NOCUTURNAL BIRD WATCHING

The area around the geothermal hot springs at Sempaya is not only very scenic but also offers some great birding. The cliffs behind the ranger post are home to the crepuscular Freckled Nightjar and these can be seen gliding around the clearing with Black-shouldered Nightjars. In the lush rainforest around here listen for the bizarre dawn and dusk duetting of the elusive Nkulengu Rail. Other nocturnal callers include Buff-spotted Flufftail and African Wood Owl. Around the cleaning and through other light gaps in the area, it is possible to glimpse African Goshawk, Red-thighed and Great Sparrows, Ayres Hawk-Eagle and Cassin’s Spinetail.

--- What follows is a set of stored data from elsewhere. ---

# Simulated properties of TiSi3PbSe9, polymorph F2 (part 1 of 2)

The nominal charges in TiSi3PbSe9 are Ti +4, Si +4, Pb +2 and Se -2. A structure search gave the polymorphs and their orderings their names. “The learned potential” is the interatomic potential of that search. PET-MAD and PET-OMat are open learned potentials, and are named wherever they're used. Our DFT code, like VASP, is a plane-wave DFT code. These logs supplement a report on the compound, whose other calculations supply the inputs that aren't derived here.

F2-1, one ordering of polymorph F2, as relaxed in r²SCAN+rVV10 with no U, in fractional coordinates:
P-1; a 6.136, b 14.655, c 16.666, α 84.2, β 88.1, γ 87.7
Ti 2i 0.190 0.702 0.450
Ti 2i 0.615 0.778 0.541
Si 2i 0.481 0.843 0.945
Si 2i 0.295 0.679 0.032
Si 2i 0.965 0.919 0.837
Si 2i 0.812 0.596 0.140
Si 2i 0.757 0.690 0.331
Si 2i 0.041 0.800 0.659
Pb 2i 0.509 0.000 0.678
Pb 2i 0.269 0.492 0.295
Se 2i 0.476 0.625 0.529
Se 2i 0.323 0.856 0.464
Se 2i 0.408 0.800 0.676
Se 2i 0.332 0.822 0.073
Se 2i 0.951 0.676 0.597
Se 2i 0.816 0.897 0.965
Se 2i 0.447 0.700 0.904
Se 2i 0.319 0.957 0.860
Se 2i 0.389 0.687 0.314
Se 2i 0.908 0.781 0.790
Se 2i 0.847 0.808 0.399
Se 2i 0.883 0.725 0.200
Se 2i 0.111 0.537 0.790
Se 2i 0.861 0.912 0.578
Se 2i 0.942 0.573 0.406
Se 2i 0.456 0.562 0.113
Se 2i 0.122 0.954 0.242
Se 2i 0.956 0.630 0.012
Ti has 6 Se at 2.41–2.82 Å; Si has 4 Se at 2.21–2.33 Å; Pb has 5 Se at 2.81–3.28 Å.
By those neighbours, the Ti polyhedra share edges with one another and form chains; the Si polyhedra share corners and edges with one another and form chains; no two Pb share an anion. All the bonds between cations and anions together form a three-dimensional network.

# Simulated properties of Sc2Ti3Si3H30, polymorph S52

The nominal charges in Sc2Ti3Si3H30 are Sc +3, Ti +4, Si +4 and H -1. A structure search gave the polymorphs and their orderings their names. “The learned potential” is the interatomic potential of that search. PET-MAD and PET-OMat are open learned potentials, and are named wherever they're used. Our DFT code, like VASP, is a plane-wave DFT code. These logs supplement a report on the compound, whose other calculations supply the inputs that aren't derived here.

S52, an ordered state, as relaxed in r²SCAN+rVV10 with no U, in fractional coordinates:
P1; a 3.149, b 5.692, c 25.132, α 83.9, β 87.4, γ 90.0
Sc 0.198 0.929 0.436
Sc 0.775 0.012 0.224
Ti 0.238 0.240 0.327
Ti 0.709 0.466 0.405
Ti 0.278 0.494 0.216
Si 0.805 0.704 0.140
Si 0.748 0.573 0.297
Si 0.731 0.894 0.347
H 0.102 0.981 0.529
H 0.565 0.933 0.631
H 0.183 0.856 0.743
H 0.917 0.343 0.931
H 0.383 0.287 0.046
H 0.774 0.251 0.946
H 0.980 0.305 0.681
H 0.636 0.291 0.818
H 0.694 0.164 0.457
H 0.230 0.868 0.531
H 0.212 0.278 0.399
H 0.805 0.974 0.139
H 0.291 0.205 0.180
H 0.275 0.208 0.068
H 0.781 0.352 0.206
H 0.463 0.400 0.581
H 0.118 0.402 0.688
H 0.499 0.350 0.797
H 0.121 0.814 0.861
H 0.338 0.800 0.997
H 0.010 0.861 0.884
H 0.702 0.837 0.643
H 0.023 0.767 0.755
H 0.687 0.719 0.463
H 0.535 0.410 0.553
H 0.202 0.593 0.426
H 0.276 0.814 0.221
H 0.263 0.186 0.256
H 0.454 0.751 0.974
H 0.827 0.679 0.081
Sc has 6 or 8 H at 1.94–2.17 Å; Ti has 2 to 6 H at 1.80–2.14 Å; Si has 0 or 2 H at 1.49–1.54 Å; H–H contacts of 0.74–0.76 Å; Ti–Si contacts of 2.52–2.53 Å; Ti–Ti contacts of 2.92–3.01 Å.
By those neighbours, the Sc polyhedra share edges and faces with one another and form chains; the Ti polyhedra share corners and edges with one another and form chains; no two Si share an anion. All the bonds between cations and anions together form isolated groups and sheets.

From the ranger post, head north (right) along the ” Boundary Trail ” . Crested Guinea fowl skulk in the undergrowth and the hollow hooting of the White-spotted Flufftail is commonly heard near forest creek in this area. Turn left where the trail forks and continue to the ” Female” Hot Springs with boiling hot water squirts and bubbles out of the ground.

OTHER WILDLIFE

53 species of mammal have been recorded from the park, many of which are shy, rare and nocturnal. Conspicuous species include Grey-cheeked Mangabey, Vervet, Red-tailed and Mona, Gentle (Blue) Monkeys, Olive Baboon and Guereza Colobus, De Brazza’s Monkeys are rare and Chimpanzees may seldom be heard than seen. While nocturnal primates include Pottos and Galagos. You are also lucky if you glimpse Elephant, Bush pig, Water Chevrotain, Buffalo, Sitatunga, White-bellied Duiker or Dwarf Antelope, Beecroft’s Anomalure or Zenker’s Flying Mouse. You are far more likely to spot the lively and agile squirrels such as Fire-footed Rope or Red-legged Sun Squirrel. Little collard fruit Bat and Target Rat. 30 species of butterflies have been identified, including 46 species of forest Swallowtails and Charaxes (75% of Uganda’s total) and at least 235 species of moths have been classified as restricted.
There are also 305 species of trees recorded, of which 125 species are restricted to this park alone.

ACCOMMODATION

There is an observation tower and boardwalk to view the geothermal hot springs at Sempaya. Otherwise, there is not much in the way of visitor facilities in the park and trail maintenance has been neglected for a couples of years; a machete ( ” panga” ) can be useful. Bring all your supplies and camping equipment if you plan on spending time in the forest. There are three new but abandoned and unfurnished shelters at Sempaya ranger post that could accommodate a few uncomplicated travellers. Fresh drinking water can be obtained from the creek 0.6 km from Sempaya towards Bundibugyo and a swim in the Mungilo Waterfall here is also highly recommended. It is definitely advisable to boil or purify the water from the oxbow lakes and the Kirumia River prior to consumption. Recommended campsites in the forest are at the first oxbow lake and at the second Kirumia River crossing, and outside the forest at the Sempaya ranger post. Some local produce and drinks can be bought at Ntandi. Porters can be hired at the village of Kirumia at a rate of $ 2-3 per person.

ACCESS

Semliki National Park lies along the main fort Portal to Bundibugyo road, 52 km from Fort Portal. The road can become treacherous, particularly after heavy rains, requiring a 4 WD or a sturdy 2WD with sufficient clearance. The ranger post at Sempaya is well signposted but the park headquarters have been moved to the village of Ntandi, a further 4.4 km along the road to Bundibugyo. The usual National Park fees apply. from Sempaya it is 10.6 km to the village of Kirumia and start of the Kirumia River trail into the forest. It is possible to hitch a ride between Sempaya and Kirumia but bear in mind that most vehicles head towards Fort Portal in the mornings; traffic in the direction of Bundibugyo passes mainly in the late afternoon and evening.